__Excerpt provided__
=== Section Start ===

Moving Overhead Flat Belt Cone Pulleys
Does anybody have plans for conversions for moving the overhead flat belt.cone pulleys to just over the headstock?
I have an old flat belt lathe, manufactured in 1888. I've used it in the past by setting up a wooden framework from the floor to just over the headstock and bolting the overhead pulley to to a shaft on bearings bolted to that wooden framework. I would like to convert it to something less obtrusive, but I'd rather not drill into the lathe if I can help it.
I've seen pictures of conversions that are done in metal, using bolts and angle iron. One conversion I saw pictures of used two pieces of black iron pipe that were placed behind the lathe but did not bolt to the lathe. I know it is possible, I just can't figure how to do it neatly. I've got two bolts at the back of the headstock into the bed of the frame, they might be useful for this.
Any help would be appreciated.
Cone pulley move
Hi Denny, try putting the top pulley just behind the lathe, in other words both pulleys are the same height above ground ,,not only is the belt not in your face, but you can build an easy right angle frame [bolted to the bottom of the bed , out of sight] these frames run horizontaly out behind the bed , then turn 90 deg' and go down to the floor,suporting the weight [and can be bolted down] do it very close with short belts, I've got a vintage lathe using this system and its easy to reach and maintain everything , cheers Stirling: cheers:
This thread shows some ways to do what you want -
Doc's Cone Drives
I went the angle iron and bolt route. Also did not want to attach directly to the lathe so I lagged into the wall behind the lathe.

=== Section End ===

__Task prompt__
According to the excerpt on moving overhead flat belt cone pulleys, in what year was the old flat belt lathe manufactured?

__Data records__
=== Section Start ===

Computed values

In experiments on NbNi (phase not stated), the formation enthalpy is -45.2 kJ/mol, or -0.234 eV/atom. PET-OMat-S (machine-learned potential) predicts that NbNi (P21/m, monoclinic) has a ΔHf of -0.2 eV per atom.

DFT-r2SCAN gives Ca2MgS3 (Immm) a static dielectric constant ε0 of 21.

DFT-PBEsol gives MgBi4O8 (P-1, triclinic) (-2% (001) biaxial strain) a cell volume per atom of 15 Å³/atom.

DFT-r2SCAN predicts that Sb2B3P4As (R3m, rhombohedral) (lattice parameters set to Al2B3P4As values) has a mean nearest-neighbor separation of 2.072 Å and a ⟨dNN⟩ (Sb site, 4-fold coordination) of 2.460 Å.

optB86b-vdW gives face-centered cubic Ag (+3% (111) biaxial strain) (remark: doubtful) an energy difference ΔE with respect to the unstrained lattice of 15.18 meV/atom.

DFT-r2SCAN predicts that zinc-blende InBi has a density of states within about 0.4 eV of the Fermi energy of 0.097 states/eV per atom, a Voigt–Reuss–Hill shear modulus of 16.52 GPa, a Hill-averaged Young's modulus of 43.01 GPa, an elastic stiffness coefficient c11 of 50.76 GPa, an elastic stiffness coefficient c12 of 28.95 GPa and an elastic stiffness coefficient c44 of 21.82 GPa.

DFT-r2SCAN predicts that InGa2Al3Sb6 (P3m1) has a ΔHf of -0.2 eV per atom.

HSE12+SOC predicts that KAgZrF6 (P312) has a me* of 0.73 mₑ.

As measured, AuSn (P63/mmc) has a volume of 22.35 Å³/atom (diffraction). HISS predicts that AuSn (Fm-3m) has a cell volume per atom of 23 Å³/atom.

DFT (LDA) gives CaScLi2Ga2 (P-3m1, trigonal) a ΔHf of -0.4 eV per atom.

r2SCAN+rVV10 predicts that ScSbSeTe2 (C2/m, monoclinic) has a ΔHf of -0.9 eV per atom.

DFT-HSE06 predicts that Be4Se3O (P-43m, cubic) has a theoretical energy gap of 2.5 eV.

DFT-r2SCAN gives ordered TiIn0.5Al0.5 (P4/mmm, tetragonal) a phonon-limited basal-plane resistivity at 300 K of 14.37 μΩ·cm, a phonon-limited electrical resistivity ρc at 300 K of 73.54 μΩ·cm, an electron-phonon coupling parameter of 0.295 and a 300 K electron mean free path of 6.390 nm.

DFT (LDA) predicts that PbAg2Se2 (P-3m1, trigonal) has a Voigt–Reuss–Hill shear modulus of 19.05 GPa, a Hill-averaged Young's modulus of 52.45 GPa, an elastic stiffness coefficient c11 of 94.42 GPa, an elastic stiffness coefficient c12 of 59.37 GPa, an elastic stiffness coefficient c13 of 58.02 GPa and an elastic stiffness coefficient c33 of 96.91 GPa.

DFT-PBEsol gives W3S8O (Cmmm, orthorhombic) a lowest optical phonon frequency at Γ (imaginary shown as negative) of -458.5 cm^-1.

DFT-HSE06 predicts that TiVAl6 (P4/mmm) has a density of states within about 0.2 eV of the Fermi energy of 0.239 states/eV per atom.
Computed values

Task: estimate the r²SCAN-D4//ωB97X-D3(BJ) result for gaseous IrCl2Br⁺ (quartet, cation of: bromodichloroiridium) (remark: a ground state's spin is unsure).
Answer: ΔE_elec (doublet − quartet) 0.06 eV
Computed values

SrCu15ZnGa8Al7Te32 [P1] by HSEsol => magnetic moment 0.00 Bohr magnetons per atom
In8Ga6O21 [P63/m] by DFT-r2SCAN => incompressibility 193 GPa
NaSr9V6O25 [P3] by r2SCAN+U (remark: the magnetic order is undecided) => site magnetic moment (max.) 0.89 μ_B, μ_0M 0.02 T, energy gain of the FM state over the most stable alternative spin configuration 0.0 meV per magnetic atom
TaN2H2 [R3m] by r2SCAN+rVV10 (remark: the magnetic order is undecided) => site magnetic moment (max.) 0.37 μ_B, μ_0M 0.00 T, energy gain of the FM state over the most stable alternative spin configuration -1 meV per magnetic atom
Bi2O3 [R-3] by DFT-r2SCAN => V/N 18.6 Å³/atom [measured: Bi2O3 (P-421c): volume = 16.88 Å³/atom (diffraction)]
Mo2GaB2 [Pmmn], neutral Ga vacancy by DFT-r2SCAN => change in total cell magnetization due to one vacancy 0.00 μ_B
Hf6Sn3C4 [P63/mmc] by DFT-PBEsol => magnetic moment 0.00 Bohr magnetons per atom
Ru5Al3 [Im-3m] by DFT-r2SCAN => mass per unit volume 8.98 g/cm3, E_compound − E_competing phases 77 meV/atom, cohesive energy 5.74 eV atom⁻¹, total density of states (TDOS) at E_F 0.67 per eV per atom
BiCu16Hg8Si7Te31I [Cm] by DFT-r2SCAN => V/N 28.6 Å³/atom
SrB2Se4 [Cccm] by DFT-r2SCAN => V/N 22.8 Å³/atom
Ba2GaTaO6 [P-3m1], (11-20) surface by DFT-r2SCAN => ionization potential 6.20 eV
Ba4Ta6O13 [I4/mmm] by DFT-r2SCAN => ⟨γ⟩_Wulff 0.76 J/m2, percentage area of the main crystallographic form in the equilibrium habit 61 %, equilibrium morphology flatness 3.07, elongation of the equilibrium morphology 1, equilibrium crystal shape (ECS) sphericity Ψ 0.72, E_form (5 nm NP) -2.785 eV atom⁻¹
Ba2NdBiO6 [P21/c] by DFT-r2SCAN => V/N 16.7 Å³/atom
Ni7CuSi4 [P-62m] by DFT-r2SCAN => formation energy per atom -0.47 eV atom⁻¹
Sc2CoAl3 (11-20) [P63/mmc] by DFT-r2SCAN => workfunction 3.87 eV
Zn2AsI [I-42d] by r2SCAN+rVV10 => formation energy per atom -0.38 eV atom⁻¹
NH4C2HO4N6 [P21/c] by r2SCAN+rVV10 => incompressibility 26 GPa
Cs2PdSi5S12 [I4/mcm] by DFT-HSE06 => calculated lowest direct bandgap 3.23 eV
HgCd4ZnTe2Se4 [C2], neutral Cd vacancy by r2SCAN+rVV10 => change in total cell magnetization due to one vacancy 0.00 μ_B
Sb2SiO5 [Cmc21] by HSEsol => V/N 22.4 Å³/atom
AgAlSnSe4 [I-4] by DFT-r2SCAN => formation energy per atom -0.60 eV atom⁻¹
AlHf3N5 [P-31m] by DFT-r2SCAN => formation energy per atom -1.45 eV atom⁻¹
RuSi [Pnma] by DFT-r2SCAN => incompressibility 238 GPa
ZrCoSi (201) [Pnma] by DFT-r2SCAN => E_surf 2.21 J/m2
antifluorite Li2Te [Fm-3m] by DFT-HSE06 => calculated E_gap 3.19 eV
CsRbS [F-43m] by vdW-DF-cx => magnetic moment 0.00 Bohr magnetons per atom
Mg16Cu9Si2 [P312], spin-paired calculation by DFT-r2SCAN => mass per unit volume 3.70 g/cm3, cohesive energy 2.76 eV atom⁻¹, total density of states (TDOS) at E_F 0.261 per eV per atom
Ca3SnTe4 [Pm-3m], neutral Ca vacancy by DFT-r2SCAN => change in total cell magnetization due to one vacancy 0.00 μ_B
La2Au5Ge3 [Ibam] by DFT-r2SCAN => incompressibility 107 GPa
In2Ga7AlAs10 [P1] by r2SCAN+rVV10 => formation energy per atom -0.42 eV atom⁻¹
Sr3ONF [P21/m] by DFT-HSE06 => formation energy per atom -2.17 eV atom⁻¹
Bi4W2TeO15 [P1] by r2SCAN+U => mass per unit volume 8.90 g/cm3, E_compound − E_competing phases 15 meV/atom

DFT results

compound; space group; case; method; remark; result
perovskite SrTiO3; -; (110) film at +0.5% biaxial strain, space group Cc, pseudocubic axes a ≤ b, single domain at 0 K and fixed strain; DFT-LDA; "the same calculation in r2SCAN+rVV10 missed its lab check; a very soft mode makes the permittivity uncertain normal to the film; functionals disagree over twofold along one direction; functionals disagree on how polar it is; the cell is polar, so this may be a frozen ferroelectric's response; its symmetry isn't settled; omits the quantum motion that keeps real SrTiO3 non-polar"; "mean static permittivity 3100; static permittivity normal to the film 4460; static permittivity along a 3430; static permittivity along b 3510; static permittivity along c 2370"
bare NiAl(110); -; "surface Al atom (bonded to 6 Ni and 4 Al, and to Cl of the adsorbate; 0.1 Å above the adsorbate-free surface's top heavy atom) beside intact adsorbed MoOCl4, coverage 1.08 per nm²"; r²SCAN ΔSCF on r²SCAN+rVV10 geometries; "its lab check passed, but had no case like this; may be in another magnetic state; at best metastable, as a reacted form is lower"; "core-level Al 2p3/2 binding-energy shift (relative to the substrate's own line) 0.39 eV; initial-state part of the Al 2p3/2 shift (relative to the substrate's own line) 0.48 eV; final-state (screening) part of the Al 2p3/2 shift (relative to the substrate's own line) -0.09 eV"
elemental tantalum (Ta); Im-3m; free-standing [100] NW (diameter 1.32 nm), resolved by projection on spheres around the atoms, axial current, 300 K, 25 atoms in the 1D unit cell; r2SCAN meta-GGA; "magnetic here, unlike the bulk, perhaps spuriously; functionals differ widely on its moments"; share of the ballistic conductance (on the undercoordinated atoms) 69.0 %
a rearranged form of hydroxylated hexagonal La2O3(0001), with OH, after replacing 7.5 OH per nm² by Cl; -; 1.20 nm² cell; rev-vdW-DF2//r²SCAN+rVV10; a rebuilt layer, which a real surface needn't reach; shift of the vacuum level from the unmodified surface (against the potential deep in the slab) 2.99 eV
Calculated properties

Within rVV10, CAuClSe (space group Cmcm) (-0.5% (010) biaxial strain) is found to have a volume of 25.7 A^3/atom.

At the HSE06+D3(BJ) level, ZrTa₂MoS₈ [Pmm2] shows a DOS within ~0.4 eV of E_F of 0.202 states/eV per atom, a near-E_F spin polarization of 30.00 % and a maximum atom-resolved spin moment of 0.347 μB.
Formula, Space group, Theory, Bulk elastic modulus [GPa]
La2AgPb, Fm-3m, HSE06, 53
NbS, "I4_1md, #109", PBEsol, 200
NiCoFeMn, "R3m, #160", PET-OMat-S (machine-learned potential), 25
Ga4Pt5Mn, "P4/mmm, #123", r2SCAN, 185
RuNiAl, P3m1, PET-OMat-S (machine-learned potential), 173
Cu2CdGeS2Te2, P1, PET-OMat-S (machine-learned potential), 52
KAgGe2H6, Pm, HSE06, 8
Ag2Co5Ir, "Amm2, #38", MACE-MPA-0 (machine-learned potential), 154
Mn2CdO4, "Imma, #74", HSE06, 136
BiAu2Ba4P, "Pmmm, #47", PET-OMat-S+D3(BJ) (machine-learned potential), 35
AlHgAg2Sc4, "R-3m, #166", PET-OMat-S (machine-learned potential), 78
Co4VGe, Pmc21, PET-OMat-S (machine-learned potential), 193
CeCs2Cl6, "Fm-3m, #225", r2SCAN, 11
Au2InSn4, R-3m, PET-OMAD-S (machine-learned potential), 60
CuNiSr2, "P6_3/mmc, #194", r2SCAN, 26
Rh3MnAs4, Pm, PBEsol, 179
one Ru adatom on strained Cu(110) (εxx = εyy = +1.5%)
functional: transition-state theory on r²SCAN+rVV10
remark: not checked against measurements; the adatom is metastable, as it's lower once it enters or rearranges the surface
hopping rate per path in the easiest direction at 25 °C: 25000 s⁻¹
hopping rate per path in the easiest direction at 100 °C: 1e+06 s⁻¹
hopping rate per path in the easiest direction at 250 °C: 6.9e+07 s⁻¹
hopping rate per path in the easiest direction at 400 °C: 7.2e+08 s⁻¹

a-WO3 with 4.1 OH/nm² (W native oxide model), reaction O-H* + MoO2Cl2 → O-MoO2Cl* + HCl at a full inhibitor layer of acetic acid (bound by AcOH + OH* → C2H3O2* + H2O; 3.4 per nm²), less one molecule per cell,, cell footprint 1.46 nm², gas pressure set to 10 Pa
functional: transition-state theory on rev-vdW-DF2//r²SCAN+rVV10
remark: not checked against measurements; one patch of a glass that a learned potential made; with estimated vibrations
kB T² d ln k/dT for the reaction from the adsorbed state at 400 °C: 0.89 eV
log10 of the first-order rate constant for reaction of the adsorbed species, in s⁻¹, at 400 °C: 6.6
log10 of the back-reaction rate constant in s⁻¹ at 400 °C: 11.1
log10 of the reaction probability per impingement at T = 400 °C: -6.4

ZrO2(-111) (monoclinic, hydroxylated, bridging OH at 4.5 nm⁻²), C atom (in CHO2; bonded to H and 2 O) of reacted HCOOH (split into CHO2 (on Zr) and H (on O)), at a coverage of 0.75/nm²
functional: r²SCAN ΔSCF on r²SCAN+rVV10 geometries
remark: not checked against measurements; other products may be lower; less sure, as electrons probably drifted into a level that the hole pulls down
ΔEb(C 1s) relative to the C site with bonds to H and 2 O in an isolated HCOOH molecule: -2.15 eV
final-state (screening) part of the C 1s shift (relative to C bonded to H and 2 O in gaseous HCOOH): -2.27 eV

aniline adsorbed on α-quartz SiO2(0001) with 9.7 geminal silanols per nm², 0.70 intact molecules per nm²
functional: HSE06-D3//r²SCAN+rVV10
remark: the same calculation in r2SCAN+rVV10 missed its lab check
adsorption energy E_ads (negative = exothermic): -0.72 eV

=== Section End ===

__Your solution__
1888